Here is a better picture of Anna with her brother, Zach.
3. Encourage Blue Steele (yes I am serious)......actually I think Rachel started doing this all on her own, I just encouraged her to do it more. Sure everyone likes the traditional posed shots, but being silly can make for a great candid. If you get someone doing blue steele, you know they will be relaxed in front of the camera and this is what we really want. Tension shows, look at Rachel...even though its a silly look, you can see she is completely confident in front of the camera.
4. Wait a second....Im seeing a pattern here.
5. Make sure to complement your beautiful subjects after a good shot. Show them if necessary. A little positive reinforcement goes a long ways. How would you feel if a photographer took your picture looked at it, and didnt say anything before walking away vs. "Thats a great shot! I am blown away by your amazingly good looks, it must be hard to be so very, very good looking." I like smiles.
6. Ive included this above shot for a very particular reason. It was taken in an almost completely dark room (candle light only). But you will notice its a decent picture, no red eye, you can see everyone clearly, no photoshopping. You might think this is no big deal now, but wait until you get in a dark room and start to wonder...."What did Michael Andrew recommend again?"
This is how you do it:
- Set your Camera to Program Mode.
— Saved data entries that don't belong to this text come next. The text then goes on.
Relaxed structures from a DFT study of the bcc Mo(110) / C11b MoSi2(110) junction

They can include metastable forms and reference structures, such as a clean host or a free molecule. Learned potentials proposed many of the starting structures, and made any amorphous part.

The stack (70 Mo and 40 Si atoms), relaxed in r2SCAN under constraints:
110
Lattice="4.4866 0 0 -0.0213 15.7135 0 0 0 34" pbc="T T F"
Mo 2.243 0 6.5
Mo -0.002 1.571 6.5
Mo 2.239 3.143 6.5
Mo -0.006 4.714 6.5
Mo 2.235 6.285 6.5
Mo -0.011 7.857 6.5
Mo 2.231 9.428 6.5
Mo -0.015 10.999 6.5
Mo 2.226 12.571 6.5
Mo -0.019 14.142 6.5
Mo 0 0 8.722
Mo 2.241 1.571 8.722
Mo -0.004 3.143 8.722
Mo 2.237 4.714 8.722
Mo -0.009 6.285 8.722
Mo 2.233 7.857 8.722
Mo -0.013 9.428 8.722
Mo 2.228 10.999 8.722
Mo -0.017 12.571 8.722
Mo 2.224 14.142 8.722
Mo 2.247 -0.001 10.943
Mo -0.002 1.573 10.944
Mo 2.229 3.147 10.948
Mo 4.465 4.715 10.944
Mo 2.223 6.282 10.95
Mo 4.473 7.856 10.946
Mo 2.23 9.428 10.946
Mo -0.005 11.002 10.95
Mo 2.24 12.569 10.944
Mo -0.008 14.138 10.947
Mo 0.002 0.007 13.142
Mo 2.247 1.563 13.143
Mo 2.233 7.862 13.148
Mo 4.466 9.422 13.149
Mo 4.465 3.144 13.17
Mo 2.201 4.72 13.184
Mo 4.456 6.278 13.175
Mo 2.246 11.005 13.177
Mo 0.018 12.565 13.183
Mo 2.245 14.139 13.166
Mo -0.001 1.596 15.302
Mo 4.463 7.845 15.303
Mo 2.232 9.439 15.307
Mo 2.231 15.684 15.296
Mo 2.189 3.112 15.441
Mo 4.439 4.716 15.411
Mo 2.266 12.568 15.41
Mo 0.038 14.17 15.431
Mo 2.168 6.315 15.465
Mo 0.041 10.969 15.474
Mo 3.356 0.809 17.728
Si 1.146 2.134 17.677
Si 3.453 3.406 17.674
Si 3.467 6.002 17.668
Si 1.131 7.364 17.658
Mo 3.356 8.662 17.734
Si 1.094 9.961 17.666
Si 3.239 11.324 17.674
Si 3.245 13.921 17.664
Si 1.058 15.197 17.665
Mo 1.195 4.706 17.804
Mo 1.02 12.618 17.803
Si 2.242 8.015 19.947
Si 4.463 9.311 19.948
Si 2.242 0.158 19.957
Si 4.477 1.454 19.958
Mo 2.253 2.762 19.981
Si 0.02 4.085 19.971
Si 2.263 5.383 19.97
Mo 0.004 6.703 19.968
Mo 2.213 10.623 19.969
Si 4.44 11.944 19.97
Si 2.195 13.242 19.968
Mo 4.447 14.565 19.979
Mo 3.361 0.806 22.247
Si 1.129 2.121 22.224
Si 3.356 3.416 22.23
Mo 1.122 4.737 22.245
Si 3.372 6.051 22.226
Si 1.106 7.347 22.226
Mo 3.351 8.663 22.239
Si 1.11 9.979 22.226
Si 3.33 11.275 22.227
Mo 1.093 12.59 22.244
Si 3.345 13.91 22.229
Si 1.085 15.206 22.223
Si 2.253 0.16 24.497
Si 4.47 1.453 24.497
Mo 2.237 2.771 24.497
Si 0.004 4.089 24.497
Si 2.222 5.381 24.497
Mo 4.475 6.699 24.497
Si 2.242 8.017 24.497
Si 4.46 9.309 24.497
Mo 2.227 10.627 24.497
Si -0.007 11.945 24.497
Si 2.211 13.238 24.497
Mo 4.464 14.556 24.497
Mo 3.361 0.806 26.763
Si 1.128 2.125 26.763
Si 3.346 3.417 26.763
Mo 1.113 4.735 26.763
Si 3.366 6.053 26.763
Si 1.097 7.345 26.763
Mo 3.351 8.663 26.763
Si 1.118 9.981 26.763
Si 3.335 11.274 26.763
Mo 1.102 12.592 26.763
Si 3.356 13.91 26.763
Si 1.087 15.202 26.763

The stack (70 Mo and 40 Si atoms), relaxed in r2SCAN under constraints:
110
Lattice="4.4866 0 0 -0.0213 15.7135 0 0 0 34" pbc="T T F"
Mo 2.243 0 6.5
Mo -0.002 1.571 6.5
Mo 2.239 3.143 6.5
Mo -0.006 4.714 6.5
Mo 2.235 6.285 6.5
Mo -0.011 7.857 6.5
Mo 2.231 9.428 6.5
Mo -0.015 10.999 6.5
Mo 2.226 12.571 6.5
Mo -0.019 14.142 6.5
Mo 0 0 8.722
Mo 2.241 1.571 8.722
Mo -0.004 3.143 8.722
Mo 2.237 4.714 8.722
Mo -0.009 6.285 8.722
Mo 2.233 7.857 8.722
Mo -0.013 9.428 8.722
Mo 2.228 10.999 8.722
Mo -0.017 12.571 8.722
Mo 2.224 14.142 8.722
Mo 2.219 0.002 10.944
Mo 4.467 1.574 10.947
Mo 0.011 4.712 10.947
Mo 2.259 6.283 10.944
Mo 0.015 7.858 10.945
Mo 2.25 9.43 10.949
Mo -0.015 10.999 10.949
Mo 2.207 12.568 10.949
Mo 4.442 14.141 10.945
Mo 2.239 3.143 10.95
Mo 4.44 0.006 13.148
Mo 0.037 6.279 13.148
Mo 2.175 14.135 13.149
Mo 2.199 1.571 13.168
Mo 4.482 3.143 13.19
Mo 2.279 4.715 13.166
Mo 2.282 7.864 13.15
Mo 0.033 9.421 13.171
Mo 2.229 11 13.184
Mo 4.425 12.578 13.169
Mo 2.329 6.301 15.327
Mo 0.091 7.83 15.343
Mo 4.368 14.17 15.334
Mo 2.126 15.698 15.332
Mo 4.436 1.572 15.375
Mo 0.041 4.713 15.37
Mo 2.293 9.427 15.383
Mo 2.164 12.57 15.378
Mo 2.237 3.145 15.506
Mo -0.013 11.002 15.473
Si 1.007 6.435 17.598
Si 3.225 7.751 17.601
Si 1.228 14.279 17.6
Si 3.453 15.592 17.598
Si 3.424 2.477 17.705
Si 1.058 3.836 17.705
Si 3.299 10.384 17.717
Si 1.152 11.645 17.718
Mo 1.201 1.184 17.772
Mo 3.28 5.13 17.769
Mo 1.031 9.083 17.77
Mo 3.423 12.947 17.766
Si 0.029 0.54 19.943
Si 4.449 5.774 19.942
Si 2.258 1.839 19.966
Mo -0.004 3.158 19.976
Si 2.221 4.476 19.965
Mo 2.205 7.089 19.962
Si 4.448 8.395 19.953
Si 2.203 9.693 19.968
Mo 4.471 11.015 19.985
Si 2.252 12.336 19.967
Si 0.007 13.633 19.953
Mo 2.251 14.939 19.963
Mo 1.126 1.194 22.238
Si 3.372 2.508 22.228
Si 1.106 3.808 22.228
Mo 3.352 5.121 22.238
Si 1.111 6.44 22.218
Si 3.333 7.733 22.215
Mo 1.099 9.049 22.243
Si 3.355 10.365 22.227
Si 1.101 11.663 22.226
Mo 3.357 12.979 22.243
Si 1.123 14.295 22.215
Si 3.345 15.588 22.218
Si 0.011 0.547 24.493
Si 2.228 1.839 24.493
Mo -0.005 3.157 24.493
Si 2.249 4.476 24.493
Si 4.466 5.768 24.493
Mo 2.233 7.086 24.493
Si 0 8.404 24.493
Si 2.218 9.696 24.493
Mo -0.015 11.014 24.493
Si 2.238 12.332 24.493
Si 4.456 13.625 24.493
Mo 2.223 14.943 24.493
Mo 1.12 1.193 26.759
Si 3.373 2.511 26.759
Si 1.104 3.804 26.759
Mo 3.358 5.122 26.759
Si 1.125 6.44 26.759
Si 3.342 7.732 26.759
Mo 1.109 9.05 26.759
Si 3.363 10.368 26.759
Si 1.094 11.66 26.759
Mo 3.347 12.978 26.759
Si 1.114 14.296 26.759
Si 3.332 15.589 26.759

One of the parted halves (50 Mo atoms), relaxed in r2SCAN with the first 20 atoms held:
50
Lattice="4.4866 0 0 -0.0213 15.7135 0 0 0 34" pbc="T T F"
Mo 2.243 0 6.5
Mo -0.002 1.571 6.5
Mo 2.239 3.143 6.5
Mo -0.006 4.714 6.5
Mo 2.235 6.285 6.5
Mo -0.011 7.857 6.5
Mo 2.231 9.428 6.5
Mo -0.015 10.999 6.5
Mo 2.226 12.571 6.5
Mo -0.019 14.142 6.5
Mo 0 0 8.722
Mo 2.241 1.571 8.722
Mo -0.004 3.143 8.722
Mo 2.237 4.714 8.722
Mo -0.009 6.285 8.722
Mo 2.233 7.857 8.722
Mo -0.013 9.428 8.722
Mo 2.228 10.999 8.722
Mo -0.017 12.571 8.722
Mo 2.224 14.142 8.722
Mo 2.243 -0.001 10.945
Mo -0.002 1.572 10.946
Mo 2.239 3.142 10.946
Mo -0.006 4.715 10.946
Mo 2.235 6.285 10.946
Mo -0.011 7.857 10.946
Mo 2.231 9.427 10.946
Mo -0.015 11 10.946
Mo 2.226 12.57 10.946
Mo -0.019 14.143 10.945
Mo 0 0 13.182
Mo 2.241 1.571 13.183
Mo -0.004 3.143 13.183
Mo 2.237 4.714 13.183
Mo -0.008 6.285 13.183
Mo 2.233 7.857 13.183
Mo -0.013 9.428 13.183
Mo 2.228 10.999 13.183
Mo -0.017 12.571 13.183
Mo 2.224 14.142 13.183
Mo 2.244 0 15.293
Mo -0.002 1.571 15.292
Mo 2.24 3.142 15.293
Mo -0.006 4.714 15.293
Mo 2.235 6.285 15.293
Mo -0.01 7.857 15.293
Mo 2.231 9.428 15.293
Mo -0.014 11 15.293
Mo 2.227 12.571 15.292
Mo -0.019 14.143 15.293

One of the parted halves (20 Mo and 40 Si atoms), relaxed in r2SCAN with the first 24 atoms held:
60
Lattice="4.4866 0 0 -0.0213 15.7135 0 0 0 34" pbc="T T F"
Si 0.011 0.547 24.493
Si 2.228 1.839 24.493
Mo -0.005 3.157 24.493
Si 2.249 4.476 24.493
Si 4.466 5.768 24.493
Mo 2.233 7.086 24.493
Si 0 8.404 24.493
Si 2.218 9.696 24.493
Mo -0.015 11.014 24.493
Si 2.238 12.332 24.493
Si 4.456 13.625 24.493
Mo 2.223 14.943 24.493
Mo 1.12 1.193 26.759
Si 3.373 2.511 26.759
Si 1.104 3.804 26.759
Mo 3.358 5.122 26.759
Si 1.125 6.44 26.759
Si 3.342 7.732 26.759
Mo 1.109 9.05 26.759
Si 3.363 10.368 26.759
Si 1.094 11.66 26.759
Mo 3.347 12.978 26.759
Si 1.114 14.296 26.759
Si 3.332 15.589 26.759
Si 3.384 2.526 17.702
Si 1.089 3.789 17.702
Si 1.133 6.453 17.706
Si 3.329 7.72 17.705
Si 3.373 10.381 17.705
Si 1.081 11.648 17.705
Si 1.125 14.309 17.704
Si 3.319 15.575 17.705
Mo 1.118 1.192 17.791
Mo 3.354 5.124 17.791
Mo 1.107 9.05 17.791
Mo 3.346 12.978 17.792
Si 0.013 0.55 19.943
Si 2.224 1.838 19.942
Si 2.25 4.478 19.942
Si 4.461 5.766 19.943
Si 0.002 8.407 19.943
Si 2.213 9.695 19.943
Si 2.24 12.335 19.943
Si 4.451 13.623 19.943
Mo 4.48 3.158 19.987
Mo 2.231 7.087 19.988
Mo 4.47 11.014 19.988
Mo 2.221 14.943 19.988
Mo 1.119 1.194 22.239
Si 3.366 2.508 22.225
Si 1.11 3.808 22.224
Mo 3.357 5.122 22.239
Si 1.118 6.436 22.225
Si 3.347 7.736 22.224
Mo 1.108 9.051 22.239
Si 3.356 10.365 22.225
Si 1.099 11.665 22.225
Mo 3.346 12.979 22.239
Si 1.107 14.293 22.225
Si 3.337 15.593 22.225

Yes...thats right, especially with flash in dark rooms, go to P mode.
- Aim your Flash at the ceiling, this will turn the ceiling into the new light source by bouncing it off, this will give you softer light, less harsh shadows.
- Set your exposure compensation down to -1. This will slow sync the background. It should be something like 60 f4.0.
7. Find your best positions for shooting the ceremony. You will always have better pictures when you know before hand exactly where everyone will walk and stand during the ceremony.
8. Experiment. Variation is your friend, rehearsal dinners are a great time to try new shots because there isnt as much pressure as on the day of the wedding. Happy Birthday Jeff!
Cant wait for tomorrow!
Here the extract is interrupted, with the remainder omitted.